ISLAMABAD: In a bid to clinch the fresh IMF deal, the government is all set to unveil the upcoming budget for 2024-25 by putting the FBR’s tax collection target at Rs12.97 trillion for the next fiscal year against the revised estimates of Rs9.252 trillion for the outgoing financial year.
The FBR had revised downwards the tax collection target of Rs9.2 trillion against the initial target of Rs9.415 trillion approved by the parliament on the eve of the last budget for 2023-24. It wants to pursue fiscal consolidation by bringing down the overall fiscal deficit from over 7.6 percent, of the outgoing fiscal year, to 6.5 percent of GDP in the next budget through revenue efforts and curtailing unbridled expenditures.

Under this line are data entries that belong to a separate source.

Se 13.349 14.328 7.595
Se 11.448 17.494 7.621
Se -3.825 17.618 7.556
Se 0.002 4.39 7.659
Se -7.643 17.632 7.664
Se 7.646 17.631 7.656
Sn 0.001 0 8.662
Sn 9.548 3.311 9.115
Sn 13.345 3.311 9.109
Sn 17.136 3.325 9.146
Sn -3.834 6.65 9.128
Sn 3.834 6.649 9.136
Sn 7.641 6.614 9.115
Sn 11.446 6.609 9.104
Sn 15.252 6.614 9.109
Sn -5.72 9.915 9.102
Sn -1.909 9.926 9.107
Sn 1.91 9.926 9.108
Sn 5.72 9.915 9.104
Sn 9.539 9.902 9.113
Sn 13.353 9.903 9.112
Sn -7.605 13.181 9.135
Sn -3.805 13.21 9.11
Sn 0 13.218 9.1
Sn 3.806 13.21 9.106
Sn 7.606 13.182 9.132
Sn -1.896 16.517 9.11
Sn 1.897 16.517 9.105
Sn -3.771 19.822 9.138
Sn 0 19.823 9.103
Sn 3.771 19.823 9.127
Sn 5.757 3.324 9.159
Sn -1.953 3.398 9.242
Sn 1.952 3.397 9.25
Sn 0 6.655 9.162
Sn 11.447 13.179 9.154
Sn -9.48 16.437 9.25
Sn 9.482 16.437 9.245
Sn -5.683 16.499 9.168
Sn 5.683 16.499 9.159
Sn 7.528 19.82 9.24
Sn -7.528 19.818 9.253
Se 7.654 2.212 10.715
Se 11.448 2.2 10.685
Se 15.241 2.211 10.704
Se 5.741 5.524 10.714
Se 9.546 5.512 10.688
Se 13.349 5.511 10.683
Se 17.152 5.522 10.705
Se -3.825 8.842 10.694
Se 0 8.849 10.709
Se 3.824 8.844 10.697
Se 7.628 8.814 10.687
Se 11.447 8.805 10.686
Se 15.265 8.813 10.684
Se -5.7 12.091 10.697
Se -1.903 12.118 10.686
Se 1.904 12.119 10.685
Se 5.701 12.094 10.695
Se 9.534 12.094 10.711
Se 13.358 12.093 10.712
Se -3.782 15.401 10.713
Se 0.002 15.416 10.685
Se 3.785 15.403 10.707
Se -1.874 18.717 10.698
Se 1.879 18.718 10.693
Se 3.834 2.215 10.78
Se 19.057 2.215 10.769
Se -1.951 5.599 10.757
Se 1.948 5.6 10.762
Se -7.572 15.337 10.764
Se 7.572 15.341 10.758
Se 11.445 15.398 10.776
Se -5.622 18.715 10.766
Se 5.623 18.716 10.755
Se -0.005 2.706 11.026
Se -9.103 18.471 11.03
Se 9.103 18.477 11.024
Sb -0.001 0.001 11.478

The highest tax revenue mobilisation efforts will be made on Inland Revenue (IR) front including Income Tax and GST to fetch increased revenues of Rs1.7 trillion and Rs1.3 trillion respectively through nominal growth, effective enforcement and massive taxation measures. Out of Rs12.97 trillion annual tax collection target for the next budget, the FBR envisages tax collection of Rs5.512 trillion through direct taxes, including Rs5.45 trillion in shape of Income Tax, Sales Tax of Rs4.919 trillion, Federal Excise Duty of Rs 0.948 trillion and Customs Duty of Rs1.591 trillion. On expanding the narrowed tax base, the IMF suggests access to detailed data on taxpayers, including their socio-economic characteristics and taxes they owe and pay.

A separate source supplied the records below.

Si -3.781 -8.721 3.88
Si -5.649 -5.449 3.873
Si -1.888 -5.437 3.876
Si -1.93 -7.6 5.404

Li in place of one Ni atom (Co11LiNi10Si44), relaxed in r2SCAN:
66
Lattice="-7.5443 -2.1778 6.1576 -1.8861 -7.6224 -6.1576 7.5443 -6.5335 0" pbc="T T T"
Si -0.003 -8.712 -5.422
Si 0.006 -10.889 -3.884
Si 3.778 -10.893 -3.892
Si -1.891 -7.622 -3.892
Si 1.872 -7.628 -3.885
Ni -1.879 -11.971 -3.075
Ni 1.897 -11.976 -3.079
Ni -3.778 -8.707 -3.078
Ni -0.011 -8.713 -3.078
Ni 3.765 -8.719 -3.083
Ni -1.88 -5.449 -3.08
Si 0.014 -13.062 -2.273
Si -5.656 -9.801 -2.267
Si -1.892 -9.796 -2.266
Si 1.88 -9.801 -2.273
Si 5.656 -9.809 -2.272
Si -3.768 -6.534 -2.265
Si -0.002 -6.539 -2.265
Si -5.661 -11.975 -0.729
Si -1.879 -11.972 -0.728
Si 1.889 -11.977 -0.736
Si -7.538 -8.709 -0.734
Si -3.782 -8.711 -0.739
Si 0.002 -8.715 -0.738
Si 3.77 -8.72 -0.735
Si -1.887 -5.437 -0.741
Si 1.878 -5.443 -0.728
Si 0.003 -2.185 -0.732
Co -3.767 -13.073 -0.011
Co 0.004 -13.065 -0.002
Co -5.662 -9.802 0.002
Co -1.891 -9.795 0.011
Co 1.884 -9.801 -0.004
Co -3.771 -6.532 0.012
Co -0.004 -6.533 0.013
Co 3.776 -6.534 -0.013
Co -1.886 -3.267 0
Co 1.888 -3.267 0.004
Si -1.876 -14.156 0.739
Si -3.779 -10.896 0.728
Si 0.003 -10.892 0.729
Si -5.664 -7.625 0.734
Si -1.888 -7.621 0.692
Si 1.894 -7.625 0.728
Si 5.659 -7.63 0.741
Si 3.77 -4.352 0.738
Si -3.775 -4.348 0.732
Si 0.002 -4.347 0.735
Si -1.89 -9.832 2.275
Si 1.892 -9.806 2.267
Si -7.546 -6.533 2.267
Si -3.802 -6.517 2.275
Si 0.027 -6.514 2.277
Si 3.774 -6.528 2.265
Si -1.884 -3.258 2.272
Ni -0.001 -10.892 3.077
Ni -5.666 -7.622 3.084
Li -1.886 -7.622 3.079
Ni 1.894 -7.623 3.073
Ni -3.771 -4.353 3.081
Si -3.799 -8.73 3.881
Si 0.029 -8.728 3.883
Si -5.664 -5.439 3.89
Si -1.882 -5.413 3.883
Si -1.884 -7.624 5.466
Co -0.001 -8.713 6.145

Li in place of one Si atom (Co11LiNi11Si43), relaxed in r2SCAN:
66
Lattice="-7.5443 -2.1778 6.1576 -1.8861 -7.6224 -6.1576 7.5443 -6.5335 0" pbc="T T T"
Si -0.033 -8.7 -5.397
Si -0.005 -10.89 -3.882
Si 3.779 -10.887 -3.882
Li -1.886 -7.623 -3.857
Si 1.879 -7.626 -3.876
Ni 1.89 -11.982 -3.087
Ni 3.786 -8.696 -3.073
Ni -1.885 -5.361 -3.052
Ni -3.843 -8.755 -3.049
Ni 0.07 -8.756 -3.049
Si 0.005 -13.066 -2.284
Si -5.69 -9.813 -2.263
Si -1.885 -9.772 -2.289
Si 1.923 -9.813 -2.269
Si 5.671 -9.766 -2.263
Si -3.741 -6.553 -2.291
Si -0.034 -6.553 -2.293
Si 1.907 -11.983 -0.753
Si -5.679 -11.972 -0.721
Si -1.886 -11.978 -0.735
Si -7.546 -8.71 -0.739
Si -3.765 -8.713 -0.739
Si 0.004 -8.716 -0.741
Si 3.791 -8.703 -0.727
Si -1.885 -5.451 -0.742
Si 1.868 -5.455 -0.747
Si -0.002 -2.177 -0.734
Co -3.783 -13.05 -0.002
Co 0.012 -13.056 -0.015
Co -5.658 -9.798 0.006
Co -1.881 -9.806 0.015
Co 1.905 -9.803 0.001
Co -3.774 -6.536 0.01
Co -0.005 -6.54 0.009
Co 3.761 -6.527 -0.011
Co -1.887 -3.274 0.008
Co 1.88 -3.284 -0.003
Si -1.887 -14.178 0.748
Si -3.775 -10.883 0.743
Si 0.011 -10.889 0.728
Si -5.662 -7.624 0.734
Si -1.892 -7.625 0.731
Si 1.886 -7.621 0.729
Si -3.765 -4.361 0.746
Si -0.004 -4.36 0.742
Si 3.769 -4.356 0.734
Si 5.685 -7.602 0.759
Si -1.876 -9.798 2.279
Si 1.895 -9.798 2.273
Si -7.548 -6.538 2.265
Si -3.78 -6.536 2.276
Si -0.005 -6.536 2.275
Si 3.783 -6.537 2.267
Si -1.886 -3.266 2.282
Ni 0.015 -10.882 3.069
Ni -5.663 -7.621 3.075
Ni -1.896 -7.618 3.071
Ni 1.882 -7.618 3.065
Ni -3.781 -4.365 3.088
Ni -0.004 -4.369 3.085
Si -3.779 -8.702 3.879
Si -0.004 -8.703 3.851
Si -5.666 -5.451 3.885
Si -1.894 -5.443 3.886
Si -1.888 -7.617 5.425
Co -0.002 -8.71 6.059

Pd in place of one Co atom (Co10Ni11PdSi44), relaxed in r2SCAN:
66
Lattice="-7.5443 -2.1778 6.1576 -1.8861 -7.6224 -6.1576 7.5443 -6.5335 0" pbc="T T T"
Si 0.101 -8.774 -5.375
Si 0 -10.9 -3.877
Si 3.763 -10.882 -3.879
Si 1.895 -7.616 -3.876
Si -1.885 -7.624 -3.75
Ni 1.89 -11.977 -3.079
Ni -3.783 -8.72 -3.064
Ni 0.013 -8.721 -3.062
Ni 3.773 -8.712 -3.079
Ni -1.884 -5.433 -3.066
Si 0.002 -13.054 -2.281
Si -5.655 -9.811 -2.272
Si -1.885 -9.809 -2.264
Si 1.892 -9.805 -2.264
Si 5.648 -9.801 -2.272
Si -3.779 -6.529 -2.267
Si 0.008 -6.531 -2.266
Si -7.443 -8.649 -0.779
Si -0.002 -2.298 -0.776
Si -5.656 -11.978 -0.743
Si -1.884 -11.964 -0.743
Si 1.892 -11.969 -0.736
Si -3.768 -8.711 -0.727
Si 0.004 -8.712 -0.726
Si 3.763 -8.718 -0.743
Si -1.891 -5.451 -0.728
Si 1.881 -5.452 -0.736
Co 0.01 -13.051 -0.006
Co -3.778 -13.05 -0.001
Co -5.647 -9.799 0.006
Co -1.883 -9.798 0.001
Co 1.889 -9.799 0.005
Co -3.775 -6.535 -0.005
Co -0.003 -6.536 -0.001
Co 3.761 -6.535 -0.006
Co -1.896 -3.283 0.006
Co 1.892 -3.284 0.001
Pd 0 0 0
Si -3.767 -10.882 0.736
Si 0.004 -10.883 0.728
Si -5.649 -7.616 0.743
Si -1.89 -7.622 0.726
Si 1.882 -7.623 0.727
Si -3.778 -4.365 0.736
Si -0.002 -4.37 0.743
Si 3.769 -4.356 0.743
Si -1.884 -14.036 0.776
Si 5.557 -7.685 0.779
Si -1.894 -9.802 2.266
Si 1.893 -9.804 2.267
Si -7.534 -6.533 2.272
Si -3.778 -6.529 2.264
Si -0.001 -6.525 2.264
Si 3.769 -6.523 2.272
Si -1.888 -3.28 2.281
Ni -0.002 -10.901 3.066
Ni -5.659 -7.622 3.079
Ni -1.899 -7.613 3.062
Ni 1.897 -7.614 3.064
Ni -3.776 -4.357 3.079
Ni 0 -4.356 3.079
Si -0.001 -8.71 3.75
Si -3.781 -8.718 3.876
Si -5.649 -5.452 3.879
Si -1.886 -5.434 3.877
Si -1.987 -7.56 5.375

Pd in place of one Ni atom (Co11Ni10PdSi44), relaxed in r2SCAN:
66
Lattice="-7.5443 -2.1778 6.1576 -1.8861 -7.6224 -6.1576 7.5443 -6.5335 0" pbc="T T T"
Co -1.874 -7.632 -6.13
Si 0.01 -8.715 -5.414
Si 0.005 -10.877 -3.889
Si 3.761 -10.899 -3.875
Si -1.877 -7.625 -3.869
Si 1.89 -7.625 -3.888
Ni -1.873 -11.953 -3.087
Ni 1.872 -11.984 -3.082
Ni -3.763 -8.711 -3.077
Ni 0.014 -8.706 -3.076
Ni 3.76 -8.736 -3.071
Ni -1.896 -5.445 -3.08
Si -0.004 -13.065 -2.27
Si -5.651 -9.788 -2.27
Si -1.875 -9.791 -2.283
Si 1.881 -9.813 -2.269
Si 5.657 -9.807 -2.269
Si -3.782 -6.531 -2.288
Si -0.007 -6.529 -2.286
Si 3.689 -6.586 -2.236
Si -5.662 -11.974 -0.731
Si -1.884 -11.983 -0.74
Si 1.876 -11.974 -0.744
Si -7.542 -8.711 -0.726
Si -3.775 -8.714 -0.742
Si 0.007 -8.714 -0.74
Si 3.772 -8.717 -0.727
Si -1.887 -5.437 -0.744
Si 1.891 -5.439 -0.74
Si 0.001 -2.182 -0.728
Co -3.773 -13.056 0.021
Co -0.004 -13.069 -0.001
Co -5.654 -9.799 0.001
Co -1.885 -9.811 -0.021
Co 1.883 -9.801 0.004
Co -3.784 -6.524 -0.028
Co 0.01 -6.526 -0.025
Co 3.763 -6.541 0.025
Co -1.886 -3.267 0
Co 1.89 -3.266 -0.004
Si -1.888 -7.619 0.634
Si -1.883 -14.154 0.742
Si -3.774 -10.884 0.74
Si 0.003 -10.894 0.731
Si -5.661 -7.623 0.726
Si 1.881 -7.628 0.74
Si 5.659 -7.63 0.744
Si -3.773 -4.351 0.728
Si 0.001 -4.35 0.727
Si 3.765 -4.353 0.74
Si -1.886 -9.901 2.241
Si -3.855 -6.48 2.234
Si 0.083 -6.481 2.236
Si 1.88 -9.793 2.273
Si -7.551 -6.545 2.27
Si 3.779 -6.538 2.286
Si -1.885 -3.26 2.269
Ni 0.012 -10.917 3.08
Ni -5.675 -7.626 3.071
Pd -1.886 -7.622 3.079
Ni 1.902 -7.619 3.087
Ni -3.784 -4.328 3.077
Si 0.083 -8.765 3.924
Si -5.652 -5.452 3.885
Si -1.886 -5.343 3.917
Si -1.884 -7.626 5.524

Pd in place of one Si atom (Co11Ni11PdSi43), relaxed in r2SCAN:
66
Lattice="-7.5443 -2.1778 6.1576 -1.8861 -7.6224 -6.1576 7.5443 -6.5335 0" pbc="T T T"
Si -0.051 -8.697 -5.379
Si 0.018 -10.926 -3.876
Si 3.767 -10.857 -3.878
Si 1.909 -7.624 -3.867
Pd -1.889 -7.627 -3.814
Ni 1.915 -12.001 -3.082
Ni 3.804 -8.678 -3.066
Ni -3.926 -8.813 -3.019
Ni 0.15 -8.813 -3.022
Ni -1.881 -5.265 -3.032
Si 0.01 -13.066 -2.284
Si -1.886 -9.758 -2.308
Si 1.964 -9.833 -2.258
Si -3.717 -6.572 -2.311
Si -0.05 -6.567 -2.316
Si 5.679 -9.728 -2.242
Si -7.545 -8.707 -0.764
Si 0.004 -2.176 -0.759
Si -5.681 -11.981 -0.713
Si -1.887 -11.982 -0.736
Si 1.907 -11.992 -0.747
Si -3.79 -8.726 -0.715
Si 0.022 -8.728 -0.72
Si 3.797 -8.694 -0.715
Si 1.871 -5.45 -0.75
Si -1.882 -5.422 -0.723
Co -3.78 -13.061 0.008
Co 0.008 -13.072 -0.011
Co -5.682 -9.806 0.024
Co -1.883 -9.801 -0.006
Co 1.918 -9.812 0.008
Co -3.763 -6.539 -0.009
Co -0.005 -6.543 -0.015
Co 3.773 -6.514 -0.005
Co 1.868 -3.276 0.01
Co -1.873 -3.249 0.033
Si -3.776 -10.884 0.743
Si 0.013 -10.894 0.719
Si -5.657 -7.623 0.729
Si -1.889 -7.623 0.721
Si 1.891 -7.62 0.719
Si -3.755 -4.365 0.75
Si -0.004 -4.367 0.738
Si 3.765 -4.35 0.736
Si -1.887 -14.187 0.765
Si 5.691 -7.588 0.779
Si -1.872 -9.784 2.262
Si 1.899 -9.798 2.27
Si -7.53 -6.508 2.262
Si -3.792 -6.541 2.261
Si -0.015 -6.531 2.256
Si 3.754 -6.541 2.267
Si -1.905 -3.301 2.295
Ni 1.866 -7.613 3.049
Ni 0.018 -10.87 3.054
Ni -5.676 -7.623 3.072
Ni -1.909 -7.604 3.052
Ni -3.794 -4.387 3.097
Ni 0 -4.365 3.08
Si -0.014 -8.695 3.817
Si -3.782 -8.691 3.88
Si -5.677 -5.455 3.891
Si -1.892 -5.441 3.89
Si -3.845 -2.215 3.909
Si -1.898 -7.607 5.392
Co -0.008 -8.702 5.999

Mn in place of one Co atom (Co10MnNi11Si44, net moment 1.9 μB), relaxed in r2SCAN:
66
Lattice="-7.5443 -2.1778 6.1576 -1.8861 -7.6224 -6.1576 7.5443 -6.5335 0" pbc="T T T"
Si 0.033 -8.733 -5.398
Si 0.002 -10.892 -3.883
Si 3.771 -10.885 -3.884
Si 1.891 -7.622 -3.88
Si -1.883 -7.625 -3.834
Ni 1.888 -11.976 -3.079
Ni -3.783 -8.719 -3.059
Ni 0.016 -8.72 -3.057
Ni 3.775 -8.711 -3.078
Ni -1.887 -5.432 -3.062
Si 0.002 -13.063 -2.279
Si -5.663 -9.806 -2.269
Si -1.884 -9.802 -2.271
Si 1.895 -9.804 -2.268
Si 5.657 -9.796 -2.268
Si -3.774 -6.533 -2.273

Access to taxpayer level data from the revenue administration is critical for attaining the objective. Additional data that Tax Policy Units (TPUs) may require include household budget surveys from national statistical agencies, business surveys from national statistical agencies and central banks, social security data, information on property from cadasters and other data depending on the type of analysis the unit undertakes. Privacy and confidentiality concerns need to be taken into account in establishing data sharing arrangements between a TPU and government bodies that own the data.
The FBR will have to utilize technology to work with large data that needs to be exchanged, stored, managed and analyzed. The government will also undertake a cut in expenditures on pension reforms front, subsidies and doling out the cost State Owned Enterprises. With total outlay of over Rs18.5 trillion for the upcoming budget, the government will have to mobilize both tax and non tax revenues as well as expenditures side.